(Recasts throughout with background, adds analyst comment)
April 1 (Reuters) - Embattled Australian wealth manager AMP Ltd on Thursday named Australia and New Zealand Banking Group deputy chief Alexis George as its new chief executive officer, saying Francesco De Ferrari would retire from the role.
The move comes just days after AMP firmly rejected a media report that De Ferrari had resigned.

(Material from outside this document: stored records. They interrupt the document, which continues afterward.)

First-principles data

Compound, Symmetry, Theory, Result
BaSb2O6, P-31m, DFT-HSE06, theoretical minimum vertical gap between the valence and conduction bands 5.01 eV; density 5.58 g cm⁻³; decomposition energy (negative if stable) -181 meV per atom
CoPtAsO6, P-31c, r²SCAN+U, formation enthalpy -1.09 eV atom⁻¹
Sn2Sb2Se5 (0001), P-3m1, DFT-r2SCAN, valence band maximum below the vacuum level 5.35 eV
KSrBAs2O8, Cc, DFT-r2SCAN, net magnetic moment μ 0.00 μB per atom
Sr2CaMoO6, I4/m, r²SCAN+rVV10, net magnetic moment μ 0.00 μB per atom
orthorhombic ZnSiN2, Pna21, evGW0, theoretical band gap 5.52 eV
CaCu(SeO3)2, C2/c, Boltzmann equation in r²SCAN+U, "relative contribution of phonon coherences to the lattice thermal conductivity at room temperature (BTE, r2SCAN+U) 10.29 %; average frequency-normalised phonon broadening at room temperature at the r2SCAN+U level 2.4 %"
Cs2PtS2, Immm, perturbation theory (r²SCAN), clamped-ion permittivity ε∞ used for AMSET transport calculations 5.3
Zn2HfO4, C2/m, r²SCAN's bands fitted to HSE06's (with spin-orbit coupling), E_CBM − E_VBM of the bands used (HSE06+SOC) 4.53 eV
ErCoC, P42/mmc, DFT-PBEsol, volume 14.2 Å^3/atom
KHf4S8, R-3m, DFT-r2SCAN, bulk elastic modulus 26 GPa
Li2CdGeTe4, I-42m, DFT-r2SCAN, formation enthalpy -0.61 eV atom⁻¹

Calculated properties

BaTi(PO4)2 in C2/c was studied in an optimally tuned hybrid (PBE-based, with a spin-orbit correction), where its offset of the lowest direct gap above the band gap, calculated with the optimally tuned hybrid equals 0.02 eV.

the calcium zirconium oxide Ca3Zr2O7 in Cmcm was studied in an optimally tuned hybrid (PBE-based, with a spin-orbit correction), where its offset of the lowest direct gap above the band gap, calculated with the optimally tuned hybrid equals 0.00 eV.

Within an optimally tuned hybrid (PBE-based, with a spin-orbit correction), Mg4TeSe3 in R3m is found to have an offset of the lowest direct gap above the band gap, calculated with the optimally tuned hybrid of 0.00 eV.

Within an optimally tuned hybrid (PBE-based, with a spin-orbit correction), In3AsS3 in Cm is found to have an offset of the lowest direct gap above the band gap, calculated with the optimally tuned hybrid of 0.06 eV.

It was welcomed by analysts and investors as a signal of a new willingness by AMP to distance itself from a three-year period marked by corporate culture questions and scathing regulatory criticism that saw it lose three-quarters of its market value.
AMP shares were 4% higher after the announcement on Thursday, with George described by Morningstar analyst Shaun Ler as "a change agent in reinvigorating firm culture – an issue that has been consistently plaguing AMP".
Former Credit Suisse banker De Ferrari took over in 2018 with a remit to stabilise AMP following scathing criticism in a government inquiry into the financial sector found widespread misconduct within the company that led to an exodus of clients and the share slide.
George will take over in the third quarter, the company said in a statement. "She ... is committed to continue the transformation of AMP's business, and importantly, our organisation's culture," AMP Chair Debra Hazelton said in a statement.
The move, a year after the company's previous chairman quit amid reports a male staffer was promoted after being disciplined for inappropriate behaviour, will make AMP one of Australia's largest listed companies with a female chair and CEO.
A company-wide review of AMP's assets ended in February with a proposed deal to sell a majority stake of its private markets business to Ares Management, after the American fund walked away from a whole-of-company A$6.36 billion ($4.8 billion) buyout offer.
While a 30-day exclusivity period to finalise a deal ended on Friday, De Ferrari would continue to lead discussions with Ares about the potential transaction, AMP said.